* WHAT YOU HAVE TO DO
Use the podcast text on mobile app design to answer these questions briefly.
(a) Which book did Josh Clark write?
(b) With whom did he meet to discuss the remaining questions?
(c) When the phone is held in the right hand, which part of the screen is the most comfortable area to tap?

* READING PASSAGE
*** Block opens ***

Josh Clark is a designer and author of the book Tapworthy. In his Virtual Seminar, Mobile Design: Designing Tapworthy Mobile Apps, Josh suggests that designing for mobile is becoming more a question of ergonomics and industrial design. Our audience had so many questions that Josh couldn’t answer them all during the session. So, he met with Adam Churchill to discuss those remaining questions for this podcast.

Here’s an excerpt from the podcast.

“…you really are doing kind of an exercise in industrial design. All these touch-screen devices, they really are blank before you turn them on, before you fire up an app.

So what that means is that it’s really waiting for you to impose an interface on it. And because it’s a physical device, something that’s meant to be worked with hands and fingers, your interface becomes physical, too. So you have to think about where do your fingers and thumbs fall naturally?

And it also means kind of following industrial design precepts. It actually turns a lot of our preconceptions about what design should be for the web or for software in general, literally upside down. We’re used to having primary controls and navigation at the top of the screen where it’s sort of most visually prominent.

It turns out in mobile that the best place to put it ergonomically is at the bottom. If you’re holding the phone in one hand, as we typically are, that means that you’re basically using just your thumb to tap through this. And sort of the comfortable area for the thumb is on the opposite side of the screen and at the bottom. So if you’re holding it in your right hand that means that the most comfortable area to tap is the left side and left corner of the screen, which means [the bottom] is a great place to put primary controls.

And this, like I said, follows sort of a basic principle of industrial design, that you always want to put controls at the bottom and display at the top, for the simple reason that you don’t want your fingers covering the content.

*** Block closes ***

* LISTED RECORDS
*** Block opens ***

Compound  Space group  Theory  Result
K2Mg2SbP  No. 99  r2SCAN+rVV10  density-of-states mass of conduction electrons 0.26 m0; effective density of states in the conduction band at 300 K 3.4e+18 cm⁻³; energy of the next conduction band above the lowest one 0.29 eV; effective hole mass 0.65 m0; hole density-of-states effective mass 3.5 m0; valence band effective density of states N_v at 300 K 1.6e+20 cm⁻³
Fe2NbBr8  No. 12  r2SCAN+U+rVV10  density-of-states mass of conduction electrons 3.8 m0; effective density of states in the conduction band at 300 K 1.9e+20 cm⁻³; energy separation to the next conduction band of the same spin 0.00 eV; effective hole mass 12 m0; hole density-of-states effective mass 11 m0; valence band effective density of states N_v at 300 K 9.8e+20 cm⁻³
C6H5FN2O2  No. 14  r2SCAN+rVV10  density-of-states mass of conduction electrons 4.7 m0; effective density of states in the conduction band at 300 K 2.5e+20 cm⁻³; energy of the next conduction band above the lowest one 0.00 eV; effective hole mass 4.1 m0; hole density-of-states effective mass 9.5 m0; valence band effective density of states N_v at 300 K 7.3e+20 cm⁻³
K3CdBr5  No. 140  r2SCAN+rVV10  density-of-states mass of conduction electrons 0.46 m0; effective density of states in the conduction band at 300 K 7.7e+18 cm⁻³; energy of the next conduction band above the lowest one 1.07 eV; effective hole mass 3.8 m0; hole density-of-states effective mass 3.0 m0; valence band effective density of states N_v at 300 K 1.3e+20 cm⁻³
K2VBr6  No. 12  r2SCAN+U+rVV10  density-of-states mass of conduction electrons 1.4 m0; effective density of states in the conduction band at 300 K 3.9e+19 cm⁻³; energy separation to the next conduction band of the same spin 0.11 eV; separation between E_c↑ and E_c↓ 1.02 eV; effective hole mass 1.9 m0; hole density-of-states effective mass 2.9 m0
Cs2TaNiS4  No. 70  r2SCAN+rVV10  density-of-states mass of conduction electrons 15 m0; effective density of states in the conduction band at 300 K 1.5e+21 cm⁻³; energy separation to the next conduction band of the same spin 1.19 eV; effective hole mass 10 m0; hole density-of-states effective mass 12 m0; valence band effective density of states N_v at 300 K 1.1e+21 cm⁻³
Na2TlCeBr6  R3  r2SCAN+U  density-of-states mass of conduction electrons 34 m0; effective density of states in the conduction band at 300 K 5e+21 cm⁻³; energy separation to the next conduction band of the same spin 0.00 eV; separation between E_c↑ and E_c↓ 0.85 eV; hole density-of-states effective mass 23 m0; valence band effective density of states N_v at 300 K 2.7e+21 cm⁻³
C16H10O4  P21/c  r2SCAN+rVV10  density-of-states mass of conduction electrons 15 m0; effective density of states in the conduction band at 300 K 1.4e+21 cm⁻³; energy of the next conduction band above the lowest one 0.00 eV; effective hole mass 1.9 m0; hole density-of-states effective mass 1.8 m0; valence band effective density of states N_v at 300 K 6e+19 cm⁻³
Ba2SrCr2O8  P1  r2SCAN+U  density-of-states mass of conduction electrons 9.0 m0; effective density of states in the conduction band at 300 K 6.7e+20 cm⁻³; energy separation to the next conduction band of the same spin 0.01 eV; separation between E_c↑ and E_c↓ 0.86 eV; effective hole mass 9.2 m0; hole density-of-states effective mass 5.4 m0
CoMnO4  No. 2  r2SCAN+U  density-of-states mass of conduction electrons 0.50 m0; effective density of states in the conduction band at 300 K 8.8e+18 cm⁻³; energy separation to the next conduction band of the same spin 0.30 eV; effective hole mass 2.6 m0; hole density-of-states effective mass 3.1 m0; valence band effective density of states N_v at 300 K 1.4e+20 cm⁻³
RbInCrCl6  No. 5  r2SCAN+U+rVV10  density-of-states mass of conduction electrons 19 m0; effective density of states in the conduction band at 300 K 2e+21 cm⁻³; energy separation to the next conduction band of the same spin 0.23 eV; hole density-of-states effective mass 18 m0; valence band effective density of states N_v at 300 K 1.9e+21 cm⁻³; spacing between the uppermost valence band and the next one of like spin 1.05 eV
Cu2ZnHfS4  No. 121  DFT-r2SCAN  density-of-states mass of conduction electrons 2.0 m0; effective density of states in the conduction band at 300 K 7e+19 cm⁻³; energy of the next conduction band above the lowest one 0.28 eV; effective hole mass 3.2 m0; hole density-of-states effective mass 8.4 m0; valence band effective density of states N_v at 300 K 6.1e+20 cm⁻³
CaBi2MnO6  No. 146  r2SCAN+U  density-of-states mass of conduction electrons 1.4 m0; effective density of states in the conduction band at 300 K 4.1e+19 cm⁻³; energy separation to the next conduction band of the same spin 0.19 eV; effective hole mass 6.3 m0; hole density-of-states effective mass 9.4 m0; valence band effective density of states N_v at 300 K 7.3e+20 cm⁻³
Cr4WF12  No. 139  r2SCAN+U  density-of-states mass of conduction electrons 0.93 m0; effective density of states in the conduction band at 300 K 2.2e+19 cm⁻³; energy separation to the next conduction band of the same spin 0.66 eV; separation between E_c↑ and E_c↓ 0.78 eV; effective hole mass 2.1 m0; hole density-of-states effective mass 2.8 m0
BaSnP2  No. 122  r2SCAN+rVV10  density-of-states mass of conduction electrons 1.3 m0; effective density of states in the conduction band at 300 K 3.7e+19 cm⁻³; energy of the next conduction band above the lowest one 0.33 eV; effective hole mass 0.42 m0; hole density-of-states effective mass 0.46 m0; valence band effective density of states N_v at 300 K 7.7e+18 cm⁻³
BaSrNi2O6  No. 187  r2SCAN+U  density-of-states mass of conduction electrons 5.9 m0; effective density of states in the conduction band at 300 K 3.6e+20 cm⁻³; energy of the next conduction band above the lowest one 0.04 eV; effective hole mass 4.4 m0; hole density-of-states effective mass 6.6 m0; valence band effective density of states N_v at 300 K 4.2e+20 cm⁻³
Hg3SiO2F6  No. 164  r2SCAN+rVV10  density-of-states mass of conduction electrons 0.66 m0; effective density of states in the conduction band at 300 K 1.4e+19 cm⁻³; energy of the next conduction band above the lowest one 3.71 eV; effective hole mass 4.3 m0; hole density-of-states effective mass 5.6 m0; valence band effective density of states N_v at 300 K 3.4e+20 cm⁻³
C14H12N6S2  P-1  r2SCAN+rVV10  density-of-states mass of conduction electrons 13 m0; effective density of states in the conduction band at 300 K 1.2e+21 cm⁻³; energy of the next conduction band above the lowest one 0.00 eV; effective hole mass 9.8 m0; hole density-of-states effective mass 9.6 m0; valence band effective density of states N_v at 300 K 7.5e+20 cm⁻³
wolframite-type indium vanadate  No. 13  DFT-r2SCAN  density-of-states mass of conduction electrons 3.9 m0; effective density of states in the conduction band at 300 K 1.9e+20 cm⁻³; energy of the next conduction band above the lowest one 0.51 eV; effective hole mass 1.7 m0; hole density-of-states effective mass 2.1 m0; valence band effective density of states N_v at 300 K 7.8e+19 cm⁻³
Ac2NI2Cl  No. 72  r2SCAN+rVV10  density-of-states mass of conduction electrons 0.52 m0; effective density of states in the conduction band at 300 K 9.4e+18 cm⁻³; energy of the next conduction band above the lowest one 0.58 eV; effective hole mass 1.4 m0; hole density-of-states effective mass 1.9 m0; valence band effective density of states N_v at 300 K 6.8e+19 cm⁻³
Rb6InP3S14  No. 15  r2SCAN+rVV10  density-of-states mass of conduction electrons 5.1 m0; effective density of states in the conduction band at 300 K 2.9e+20 cm⁻³; energy of the next conduction band above the lowest one 0.00 eV; effective hole mass 4.5 m0; hole density-of-states effective mass 4.1 m0; valence band effective density of states N_v at 300 K 2.1e+20 cm⁻³
SrHfO3 (strontium hafnate)  No. 99  DFT-r2SCAN  density-of-states mass of conduction electrons 1.0 m0; effective density of states in the conduction band at 300 K 2.6e+19 cm⁻³; energy of the next conduction band above the lowest one 0.02 eV; effective hole mass 2.0 m0; hole density-of-states effective mass 5.7 m0; valence band effective density of states N_v at 300 K 3.4e+20 cm⁻³
SrGaAtO6  No. 163  DFT-r2SCAN  density-of-states mass of conduction electrons 0.68 m0; effective density of states in the conduction band at 300 K 1.4e+19 cm⁻³; energy of the next conduction band above the lowest one 0.24 eV; effective hole mass 8.0 m0; hole density-of-states effective mass 18 m0; valence band effective density of states N_v at 300 K 1.9e+21 cm⁻³
Ba3Hf2ZrO9  No. 164  DFT-r2SCAN  density-of-states mass of conduction electrons 1.5 m0; effective density of states in the conduction band at 300 K 4.4e+19 cm⁻³; energy of the next conduction band above the lowest one 0.00 eV; effective hole mass 2.1 m0; hole density-of-states effective mass 6.9 m0; valence band effective density of states N_v at 300 K 4.5e+20 cm⁻³
FeZr3F15  No. 167  r2SCAN+U  density-of-states mass of conduction electrons 31 m0; effective density of states in the conduction band at 300 K 4.4e+21 cm⁻³; energy separation to the next conduction band of the same spin 0.00 eV; separation between E_c↑ and E_c↓ 1.85 eV; effective hole mass 10 m0; hole density-of-states effective mass 14 m0
CsMoO2F3  Imma  DFT-r2SCAN  density-of-states mass of conduction electrons 6.2 m0; effective density of states in the conduction band at 300 K 3.9e+20 cm⁻³; energy of the next conduction band above the lowest one 0.04 eV; effective hole mass 5.4 m0; hole density-of-states effective mass 8.7 m0; valence band effective density of states N_v at 300 K 6.4e+20 cm⁻³
K9Fe2O7  P213  r2SCAN+U  density-of-states mass of conduction electrons 0.29 m0; effective density of states in the conduction band at 300 K 3.9e+18 cm⁻³; energy separation to the next conduction band of the same spin 1.14 eV; separation between E_c↑ and E_c↓ 0.37 eV; hole density-of-states effective mass 20 m0; valence band effective density of states N_v at 300 K 2.3e+21 cm⁻³
Ca4BiNTe  Cmcm  r2SCAN+rVV10  density-of-states mass of conduction electrons 0.38 m0; effective density of states in the conduction band at 300 K 6e+18 cm⁻³; energy of the next conduction band above the lowest one 0.57 eV; effective hole mass 0.41 m0; hole density-of-states effective mass 0.54 m0; valence band effective density of states N_v at 300 K 1e+19 cm⁻³
K2ZnNp3O12  No. 12  DFT-r2SCAN  density-of-states mass of conduction electrons 27 m0; effective density of states in the conduction band at 300 K 3.6e+21 cm⁻³; energy separation to the next conduction band of the same spin 0.00 eV; separation between E_c↑ and E_c↓ 0.01 eV; hole density-of-states effective mass 22 m0; valence band effective density of states N_v at 300 K 2.5e+21 cm⁻³
Cs2LiV3F12  No. 148  r2SCAN+U  density-of-states mass of conduction electrons 15 m0; effective density of states in the conduction band at 300 K 1.5e+21 cm⁻³; energy separation to the next conduction band of the same spin 0.01 eV; separation between E_c↑ and E_c↓ 1.23 eV; effective hole mass 36 m0; hole density-of-states effective mass 9.6 m0
Cs2Ac2PuO6  No. 12  DFT-r2SCAN  density-of-states mass of conduction electrons 4.3 m0; effective density of states in the conduction band at 300 K 2.2e+20 cm⁻³; energy separation to the next conduction band of the same spin 0.08 eV; separation between E_c↑ and E_c↓ 0.81 eV; effective hole mass 32 m0; hole density-of-states effective mass 19 m0
NaBeCrS3  Cmcm  DFT-r2SCAN  density-of-states mass of conduction electrons 3.9 m0; effective density of states in the conduction band at 300 K 2e+20 cm⁻³; energy separation to the next conduction band of the same spin 0.58 eV; effective hole mass 1.5 m0; hole density-of-states effective mass 5.0 m0; valence band effective density of states N_v at 300 K 2.8e+20 cm⁻³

*** Block closes ***

* REPLY TO THE TASK
(a) Tapworthy
(b) Adam Churchill
(c) The left side and left corner of the screen